***** Passage shown
The challenges of running Visual Studio on a Mac

In the week since I got my Mac Pro I have made a conscious effort to transfer everything that I knew I would need over from my Windows XP machine. I've even powered off the Windows XP machine - something I rarely do with a computer - because I wanted to make sure I didn't try to use it as a crutch. My goal was to see if I could really switch to Mac completely and one week in that has been the case, though there has been some compromise.

I use VMware Fusion to run Windows XP in a virtual machine. It works really well for the most part and when it is running in full screen mode I really feel I'm running a Windows machine, with a couple of major exceptions:

Keyboard Shortcuts: Visual Studio makes heavy use of function keys, especially for debugging. By default the critical ones I use most are F10 (Step Over) and F11 (Step Into) and F9 (Toggle Breakpoint). On my Mac's keyboard the F9 key advances the song/track in the player, F10 mutes the speaker and F11 lowers the volume - these are special feature keys for OS X and work in any application you happen to be in.
**********
Exercise objective
Use the passage about running Visual Studio on a Mac to answer these questions.
1. Which machine has the writer powered off?
2. What software does the writer use to run Windows XP in a virtual machine?
3. What does the F10 key do on the writer's Mac keyboard?
***** Record excerpts
First-principles data

compound; space group; case; theory; remark; result
Sn6GeO8; P63mc; neutral O vacancy (site 3 of 4), 30-atom cell; r2SCAN; -; "computed maximum gap around the Fermi energy 0.989 eV; computed energy gap between occupied and unoccupied states 0.989 eV"
Co₅Pd; P3̄m1, trigonal; -; PBEsol+SOC; -; "density of electronic states g(E) within roughly 0.4 eV on either side of the Fermi level 0.979 states/eV per atom; maximum site-projected spin moment 1.771 μ_B; maximum absolute local orbital moment 0.086 μ_B"
SnSiCo₆Ge₄; P6/mmm, hexagonal; -; HSE06; -; computed band gap E_g 0.00 eV
NbPd4; I4/m; (100) surface, 15.6 Å film; LDA; doubtful: it includes the strain energy of another functional's geometry; surface energy γ 2.49 J/m²
VCo₃(0001) surface; P6₃/mmc, hexagonal; 12.0-Å-thick slab; PBEsol; doubtful; computed band gap E_g 0.00 eV
Nb8Sn; I4/mmm; (100) surface, 9.8 Å film; WC; doubtful: it includes the strain energy of another functional's geometry; surface energy γ 2.70 J/m²
W₂Mo₁₃(110) surface; P1̄, triclinic; 8.4-Å-thick slab; r2SCAN+SOC; doubtful: a label or description may not fit the structure that was computed; work function Φ 3.66 eV
TiMnRhCo(110) surface; F4̄3m, cubic; 4.2-Å-thick slab; PBEsol; -; surface energy γ 2.24 J/m²
Sn₃PtS₇Te; R3m, rhombohedral; -; r2SCANh+SOC; -; "computed maximum gap around the Fermi energy 1.002 eV; computed energy gap between occupied and unoccupied states 1.002 eV"
Cu₃SbSe₄; I4̄2m, tetragonal; Sb-site vanadium, sublattice concentration 1/4; LDA; -; density of electronic states g(E) within roughly 0.4 eV on either side of the Fermi level 0.427 states/eV per atom
Mg₃Zr; P4/mmm, tetragonal; neutral Kr interstitial defect (Krᵢ), Zr-rich case, periodic cell with 48 atoms; HSE06; doubtful: it includes the strain energy of another functional's geometry; formation enthalpy 6.39 eV
TaTe₄; C2/c, monoclinic; Ta-site Lu (Lu_Ta), sublattice concentration 1/6; MACE-MPA-0+D3(BJ) (machine-learned potential); -; energy of substitution -1.46 eV
Ba₂HgS₃; Pnma, orthorhombic; neutral vacant S site (Va_S) (site 3 of 3), 48-atom cell, chemical potentials of the pure elements; PBEsol; -; formation enthalpy 1.73 eV
Rb₂LiAs(010) surface; Cmcm, orthorhombic; 20.5-Å-thick slab; PBEsol; -; ionization potential (IP) 1.92 eV
Cd4Sn5GeO16; P-1; neutral Ge interstitial, 26-atom cell, from the pure elements; PBEsol+D3(BJ); doubtful: it includes the strain energy of another functional's geometry; formation enthalpy 0.27 eV
Cd3Zn2Te5; Cm; -; bond-order (force field); without LO-TO splitting; ω_max(Γ) 233 cm⁻¹
BrCl; Cmcm, orthorhombic; -; HSE06+D3(BJ); -; computed band gap E_g 3.01 eV
Ti3Ga; -; (111) film, about 9 Å thick, with Al for the outermost Ga; PBEsol; -; computed band gap E_g 0.00 eV
Ti₅TaRu₆; Immm, orthorhombic; -; PET-OMat-S (machine-learned potential); -; B_0 212 GPa
Zr₄GaB; P4/mcc, tetragonal; -; LDA; -; heat of formation -0.43 eV/atom
In5AlNP5; Cm; neutral In vacancy (site 1 of 5), 24-atom cell; r2SCANh; doubtful: the moment doesn't fit the electron count, so bands are partly filled on this k-mesh; "computed maximum gap around the Fermi energy 0.581 eV; computed energy gap between occupied and unoccupied states 0.000 eV; net spin magnetic moment per cell 2 μ_B; maximum site-projected spin moment 0.594 μ_B"
CaPdTeO₆; P312, trigonal; -; r2SCAN; -; average volume per atom 12.9 Å3/atom
Sc₆Fe₃Zn₃B₂C; C2/m, monoclinic; -; r2SCAN; -; "density of electronic states g(E) within roughly 0.4 eV on either side of the Fermi level 0.531 states/eV per atom; spin polarization around the Fermi energy -29.01 %; maximum site-projected spin moment 1.539 μ_B"
Cd₅ZnS₅Se; Cm, monoclinic; S-site As (As_S) (site 1 of 5), x_As = 6.67%; r2SCAN; -; "net spin magnetic moment per cell 1 μ_B; maximum site-projected spin moment 0.270 μ_B"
**********
Response to this exercise
1. The Windows XP machine.
2. VMware Fusion.
3. It mutes the speaker.